**How to complete this task**
Below are records; copy every line in them that holds the word "Within".

**The data**
Within DFT (PBEsol), silver selenide (Cmcm, no. 63) (remark: without LO-TO splitting) is found to have a highest zone-center phonon frequency of 228 cm⁻¹.
Within N12, AlK2H5 (P4/mmm, no. 123) (remark: without LO-TO splitting) is found to have a highest zone-center phonon frequency of 1506 cm⁻¹.
HfVF6 (Fm-3m) was studied in MACE-MPA-0 (machine-learned potential) (remark: without LO-TO splitting), where its highest zone-center phonon frequency equals 649 cm⁻¹.
SnSi5C6 (P3m1, no. 156) was studied in GFN1-xTB (tight binding) (remark: without LO-TO splitting), where its highest zone-center phonon frequency equals 866 cm⁻¹.
PtSn3S6Se2 (P3m1, no. 156) (uniaxially strained by +1.2% along [11-20]) was studied in rVV10 (remark: without LO-TO splitting), where its highest zone-center phonon frequency equals 323 cm⁻¹.
Within r2SCAN+D3(BJ), TiGe2O6 (P-31m, no. 162) (remark: without LO-TO splitting) is found to have a highest zone-center phonon frequency of 777 cm⁻¹.
Ga2In3P2As3 (C2, no. 5) was studied in r2SCAN meta-GGA (remark: without LO-TO splitting), where its highest zone-center phonon frequency equals 344 cm⁻¹.
Within PET-MAD-S 1.6 (machine-learned potential), Pb4SeTe3 (Cmmm) (remark: without LO-TO splitting) is found to have a highest zone-center phonon frequency of 111 cm⁻¹.
Within DFT (PBEsol), Ag2ScY (Fm-3m, no. 225) (remark: without LO-TO splitting) is found to have a highest zone-center phonon frequency of 180 cm⁻¹.
Bi2AgLa (P4/nmm, no. 129) was studied in PET-OMat-S (machine-learned potential) (remark: without LO-TO splitting), where its highest zone-center phonon frequency equals 117 cm⁻¹.
Within HSE06+D3(BJ), gold difluoride (Cmce, no. 64) (+2% axial strain along [001] at fixed cross-section) (remark: without LO-TO splitting) is found to have a highest zone-center phonon frequency of 510 cm⁻¹.
Within DFT (PBEsol), AlGa3Sb3N (Pmm2, no. 25) (remark: without LO-TO splitting) is found to have a highest zone-center phonon frequency of 486 cm⁻¹.
Within DFT (PBEsol), Cd5MgSe4Te2 (P31m, no. 157) (remark: without LO-TO splitting) is found to have a highest zone-center phonon frequency of 258 cm⁻¹.
Within r2SCAN meta-GGA, HfZrGe2O8 (I-4m2) (+1.6% biaxial strain in the (100) plane) (remark: without LO-TO splitting) is found to have a highest zone-center phonon frequency of 891 cm⁻¹.
Within DFT-LDA, sulfur dioxide (P212121, no. 19) (remark: without LO-TO splitting) is found to have a highest zone-center phonon frequency of 1232 cm⁻¹. Experimentally, SO2 (Aea2) has a highest zone-centre phonon of 1322 cm⁻¹ (infrared absorption).
IrMo2Si3 (P4/mmm, no. 123) ((110) plane strained biaxially by +1%) was studied in HSE06 hybrid DFT (remark: without LO-TO splitting), where its highest zone-center phonon frequency equals 375 cm⁻¹.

**Written answer**
Within DFT (PBEsol), silver selenide (Cmcm, no. 63) (remark: without LO-TO splitting) is found to have a highest zone-center phonon frequency of 228 cm⁻¹.
Within N12, AlK2H5 (P4/mmm, no. 123) (remark: without LO-TO splitting) is found to have a highest zone-center phonon frequency of 1506 cm⁻¹.
Within r2SCAN+D3(BJ), TiGe2O6 (P-31m, no. 162) (remark: without LO-TO splitting) is found to have a highest zone-center phonon frequency of 777 cm⁻¹.
Within PET-MAD-S 1.6 (machine-learned potential), Pb4SeTe3 (Cmmm) (remark: without LO-TO splitting) is found to have a highest zone-center phonon frequency of 111 cm⁻¹.
Within DFT (PBEsol), Ag2ScY (Fm-3m, no. 225) (remark: without LO-TO splitting) is found to have a highest zone-center phonon frequency of 180 cm⁻¹.
Within HSE06+D3(BJ), gold difluoride (Cmce, no. 64) (+2% axial strain along [001] at fixed cross-section) (remark: without LO-TO splitting) is found to have a highest zone-center phonon frequency of 510 cm⁻¹.
Within DFT (PBEsol), AlGa3Sb3N (Pmm2, no. 25) (remark: without LO-TO splitting) is found to have a highest zone-center phonon frequency of 486 cm⁻¹.
Within DFT (PBEsol), Cd5MgSe4Te2 (P31m, no. 157) (remark: without LO-TO splitting) is found to have a highest zone-center phonon frequency of 258 cm⁻¹.
Within r2SCAN meta-GGA, HfZrGe2O8 (I-4m2) (+1.6% biaxial strain in the (100) plane) (remark: without LO-TO splitting) is found to have a highest zone-center phonon frequency of 891 cm⁻¹.
Within DFT-LDA, sulfur dioxide (P212121, no. 19) (remark: without LO-TO splitting) is found to have a highest zone-center phonon frequency of 1232 cm⁻¹. Experimentally, SO2 (Aea2) has a highest zone-centre phonon of 1322 cm⁻¹ (infrared absorption).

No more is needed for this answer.